General Discussion
In reply to the discussion: Are we really going to sit here and pretend there's no alternative to police gunning down teenager [View all]Ms. Toad
(38,765 posts)He did not shoot her at that time. (The appropriate call - there is no way he could have identified the knife, assessed the threat, and safely aimed.) This other person is the girl in the foreground below, so you can see how close the girl with the knife came to the police, giving him an up-close view of the knife.
The shots were fired after she pivoted and took off after a second girl. They were fired simultaneously with her swinging the arm with a knife at a second girl who was pinned between the girl who was shot and a car.
As for being blurry - I'm sure you've had the experience of pointing your camera (or cell phone) at something that is crystal clear to your eyes - and the photo comes out blurry. The same thing happens with videos - videos are thousands and thousands of stills that are stitched together so that the single frame nature of the images is not apparent to the naked eye. They are very good - but are still subject to the limitations of motion (of the camera and what is being filmed), lighting, etc. It generally much easier to see in person that watching a grainy video taken via a camera placed on a moving body. Eyes are far more sophisticated than cameras; the camera is just a tool to confirm what the police say they saw.
But here's the knife - and it is pretty clear (top center pane).

It is a tragedy. But given the clear threat in that moment to the girl in pink, I can't fault the choice made by that officer.

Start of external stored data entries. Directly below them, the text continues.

Relaxed structures from a DFT study of CH adsorbed on Si-terminated IrSi(011) (axes b < a < c)

They can include metastable forms and reference structures, such as a clean host or a free molecule. Learned potentials proposed many of the starting structures, and made any amorphous part.

A slab (CHIr48Si48), relaxed in rev-vdW-DF2 with the first 48 atoms held:
98
Lattice="13.176 0 0 -5.5698 11.9409 0 0 0 22.5" pbc="T T F"
Si 6.923 2.416 6
Si -0.296 2.818 6
Si 2.237 5.401 6
Si 8.194 5.803 6
Si -2.449 8.386 6
Si 3.507 8.788 6
Si 6.04 11.371 6
Si -1.179 11.774 6
Ir 0.398 0.6 6.788
Ir 4.62 2.107 6.788
Ir 8.888 3.585 6.788
Ir -0.066 5.092 6.788
Ir 4.201 6.571 6.788
Ir 8.423 8.078 6.788
Ir -0.485 9.556 6.788
Ir 3.737 11.063 6.788
Ir 6.696 0.194 7.05
Ir 10.963 1.672 7.05
Ir 2.009 3.179 7.05
Ir 6.277 4.657 7.05
Ir -2.677 6.164 7.05
Ir 1.59 7.643 7.05
Ir 5.812 9.15 7.05
Ir -3.096 10.628 7.05
Si 2.703 0.961 7.837
Si 8.66 1.364 7.837
Si 11.193 3.947 7.837
Si 3.973 4.349 7.837
Si 6.506 6.932 7.837
Si -0.713 7.334 7.837
Si 1.82 9.917 7.837
Si 7.777 10.319 7.837
Si 12.434 0.724 8.916
Si 5.215 1.126 8.916
Si 7.747 3.709 8.916
Si 0.528 4.111 8.916
Si 3.061 6.694 8.916
Si 9.018 7.096 8.916
Si -1.625 9.68 8.916
Si 4.331 10.082 8.916
Ir 10.131 0.415 9.704
Ir 1.222 1.894 9.704
Ir 5.444 3.401 9.704
Ir 9.712 4.879 9.704
Ir 0.758 6.386 9.704
Ir 5.025 7.864 9.704
Ir -3.929 9.371 9.704
Ir 0.339 10.849 9.704
Ir 7.524 1.505 9.91
Ir -1.378 2.973 9.914
Ir 2.84 4.49 9.922
Ir 7.118 5.967 9.928
Ir -1.849 7.469 9.906
Ir 2.425 8.948 9.915
Ir 6.639 10.468 9.927
Ir -2.258 11.934 9.92
Si 3.505 2.277 10.743
Si 9.501 2.65 10.748
Si -1.165 5.25 10.737
Si 4.822 5.638 10.747
Si 7.33 8.255 10.731
Si 0.127 8.621 10.742
Si 2.619 11.231 10.738
Si -4.529 11.587 10.737
Si 5.206 11.472 11.848
Si 0.101 2.127 11.889
Si 6.127 2.496 11.884
Si 8.595 5.098 11.879
Si 1.455 5.476 11.888
Si 3.906 8.12 11.886
Si -3.251 8.457 11.85
Si -0.789 11.089 11.876
Ir 6.832 0.285 12.583
Ir 10.965 1.854 12.599
Ir 2.144 3.253 12.603
Ir 6.285 4.827 12.604
Ir -2.529 6.247 12.563
Ir 1.598 7.823 12.588
Ir 5.949 9.248 12.592
Ir -3.104 10.766 12.593
Ir 4.178 1.334 12.789
Ir 8.364 2.878 12.812
Ir -0.492 4.327 12.804
Ir 3.69 5.875 12.802
Ir 8.007 7.304 12.76
Ir -1.01 8.846 12.803
Ir 3.295 10.311 12.805
Ir 7.446 11.8 12.767
Si 9.086 0.643 13.427
Si 1.832 1.012 13.431
Si 4.399 3.614 13.412
Si 10.348 4.041 13.425
Si -0.278 6.609 13.406
Si 5.685 7.026 13.41
Si 0.962 10.013 13.42
Si 8.458 9.443 13.745
C 6.877 10.251 14.149
H 6.364 10.602 15.05

A slab (CHIr48Si48), relaxed in rev-vdW-DF2 with the first 48 atoms held:
98
Lattice="13.176 0 0 -5.5698 11.9409 0 0 0 22.5" pbc="T T F"
Si 6.923 2.416 6
Si -0.296 2.818 6
Si 2.237 5.401 6
Si 8.194 5.803 6
Si -2.449 8.386 6
Si 3.507 8.788 6
Si 6.04 11.371 6
Si -1.179 11.774 6
Ir 0.398 0.6 6.788
Ir 4.62 2.107 6.788
Ir 8.888 3.585 6.788
Ir -0.066 5.092 6.788
Ir 4.201 6.571 6.788
Ir 8.423 8.078 6.788
Ir -0.485 9.556 6.788
Ir 3.737 11.063 6.788
Ir 6.696 0.194 7.05
Ir 10.963 1.672 7.05
Ir 2.009 3.179 7.05
Ir 6.277 4.657 7.05
Ir -2.677 6.164 7.05
Ir 1.59 7.643 7.05
Ir 5.812 9.15 7.05
Ir -3.096 10.628 7.05
Si 2.703 0.961 7.837
Si 8.66 1.364 7.837
Si 11.193 3.947 7.837
Si 3.973 4.349 7.837
Si 6.506 6.932 7.837
Si -0.713 7.334 7.837
Si 1.82 9.917 7.837
Si 7.777 10.319 7.837
Si 12.434 0.724 8.916
Si 5.215 1.126 8.916
Si 7.747 3.709 8.916
Si 0.528 4.111 8.916
Si 3.061 6.694 8.916
Si 9.018 7.096 8.916
Si -1.625 9.68 8.916
Si 4.331 10.082 8.916
Ir 10.131 0.415 9.704
Ir 1.222 1.894 9.704
Ir 5.444 3.401 9.704
Ir 9.712 4.879 9.704
Ir 0.758 6.386 9.704
Ir 5.025 7.864 9.704
Ir -3.929 9.371 9.704
Ir 0.339 10.849 9.704
Ir 7.521 1.505 9.9
Ir -1.379 2.985 9.937
Ir 2.835 4.487 9.909
Ir 7.112 5.96 9.917
Ir -1.85 7.474 9.908
Ir 2.429 8.954 9.924
Ir 6.638 10.46 9.913
Ir -2.263 11.931 9.915
Si 3.512 2.276 10.734
Si -1.173 5.267 10.735
Si 4.823 5.623 10.736
Si 7.315 8.244 10.737
Si 0.128 8.619 10.745
Si 2.626 11.239 10.713
Si -4.562 11.611 10.737
Si 9.48 2.653 10.755
Si 0.087 2.147 11.858
Si 6.158 2.489 11.878
Si 8.603 5.13 11.873
Si 1.453 5.475 11.882
Si 3.912 8.056 11.87
Si -3.251 8.485 11.875
Si -0.814 11.081 11.874
Si 5.195 11.45 11.898
Ir 6.826 0.269 12.529
Ir 10.95 1.827 12.541
Ir 2.147 3.264 12.585
Ir 6.325 4.795 12.6
Ir -2.529 6.29 12.573
Ir 1.598 7.802 12.592
Ir 5.946 9.232 12.573
Ir -3.109 10.809 12.596
Ir 3.277 10.227 12.748
Ir 4.18 1.336 12.786
Ir -0.515 4.327 12.799
Ir 3.704 5.836 12.802
Ir 7.99 7.315 12.8
Ir -1.015 8.851 12.806
Ir 7.459 11.839 12.782
Ir 8.435 2.88 12.925
Si 1.835 1.058 13.41
Si 4.419 3.601 13.407
Si -0.272 6.607 13.406
Si 5.671 7.007 13.415
Si 8.191 9.602 13.406
Si 0.949 10.004 13.42
Si 10.356 4.139 13.456
Si 8.901 0.432 13.64
C 9.82 1.805 14.29
H 10.07 2.198 15.275

A slab (CHIr48Si48), relaxed in rev-vdW-DF2 with the first 48 atoms held:
98
Lattice="13.176 0 0 -5.5698 11.9409 0 0 0 22.5" pbc="T T F"
Si 6.923 2.416 6
Si -0.296 2.818 6
Si 2.237 5.401 6
Si 8.194 5.803 6
Si -2.449 8.386 6
Si 3.507 8.788 6
Si 6.04 11.371 6
Si -1.179 11.774 6
Ir 0.398 0.6 6.788
Ir 4.62 2.107 6.788
Ir 8.888 3.585 6.788
Ir -0.066 5.092 6.788
Ir 4.201 6.571 6.788
Ir 8.423 8.078 6.788
Ir -0.485 9.556 6.788
Ir 3.737 11.063 6.788
Ir 6.696 0.194 7.05
Ir 10.963 1.672 7.05
Ir 2.009 3.179 7.05
Ir 6.277 4.657 7.05
Ir -2.677 6.164 7.05
Ir 1.59 7.643 7.05
Ir 5.812 9.15 7.05
Ir -3.096 10.628 7.05
Si 2.703 0.961 7.837
Si 8.66 1.364 7.837
Si 11.193 3.947 7.837
Si 3.973 4.349 7.837
Si 6.506 6.932 7.837
Si -0.713 7.334 7.837
Si 1.82 9.917 7.837
Si 7.777 10.319 7.837
Si 12.434 0.724 8.916
Si 5.215 1.126 8.916
Si 7.747 3.709 8.916
Si 0.528 4.111 8.916
Si 3.061 6.694 8.916
Si 9.018 7.096 8.916
Si -1.625 9.68 8.916
Si 4.331 10.082 8.916
Ir 10.131 0.415 9.704
Ir 1.222 1.894 9.704
Ir 5.444 3.401 9.704
Ir 9.712 4.879 9.704
Ir 0.758 6.386 9.704
Ir 5.025 7.864 9.704
Ir -3.929 9.371 9.704
Ir 0.339 10.849 9.704
Ir 7.521 1.505 9.913
Ir -1.38 2.974 9.914
Ir 2.835 4.49 9.9
Ir 7.111 5.969 9.937
Ir -1.852 7.472 9.908
Ir 2.425 8.945 9.917
Ir 6.64 10.459 9.907
Ir -2.258 11.938 9.924
Si 3.509 2.282 10.713
Si 9.497 2.655 10.736
Si -1.174 5.26 10.733
Si 7.316 8.252 10.734
Si 0.136 8.608 10.736
Si 2.628 11.229 10.736
Si -4.559 11.605 10.744
Si 4.794 5.638 10.754
Si 0.069 2.123 11.873
Si 6.076 2.492 11.898
Si 8.576 5.129 11.858
Si 1.47 5.471 11.878
Si 3.915 8.112 11.873
Si -3.235 8.457 11.881
Si -0.776 11.04 11.869
Si 5.237 11.467 11.875
Ir 2.137 3.252 12.529
Ir 6.264 4.81 12.541
Ir 6.827 0.274 12.573
Ir 10.949 1.851 12.594
Ir -2.541 6.247 12.585
Ir 1.636 7.778 12.597
Ir 5.958 9.272 12.572
Ir -3.091 10.785 12.59
Ir 4.159 1.269 12.748
Ir 8.341 2.881 12.781
Ir -0.508 4.319 12.784
Ir 7.973 7.309 12.797
Ir -0.985 8.82 12.801
Ir 3.302 10.298 12.798
Ir 7.473 11.832 12.804
Ir 3.747 5.861 12.921
Si 9.072 0.644 13.405
Si 1.83 1.045 13.419
Si 10.323 4.04 13.409
Si -0.269 6.584 13.406
Si 8.215 9.589 13.405
Si 0.983 9.99 13.415
Si 5.667 7.12 13.455
Si 4.212 3.416 13.642
C 5.135 4.788 14.29
H 5.382 5.184 15.275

That said, it is a preventable tragedy - we must do better at providing resources to help families, finding ways to respond other than sending in people with guns, training both police and communities in de-escalation tactics, and more, so that we don't repeatedly - especially in black and brown commmunities - find ourselves in the situation in which someone with a gun has to make a split second decision as to whether to shoot one person to save the life of another.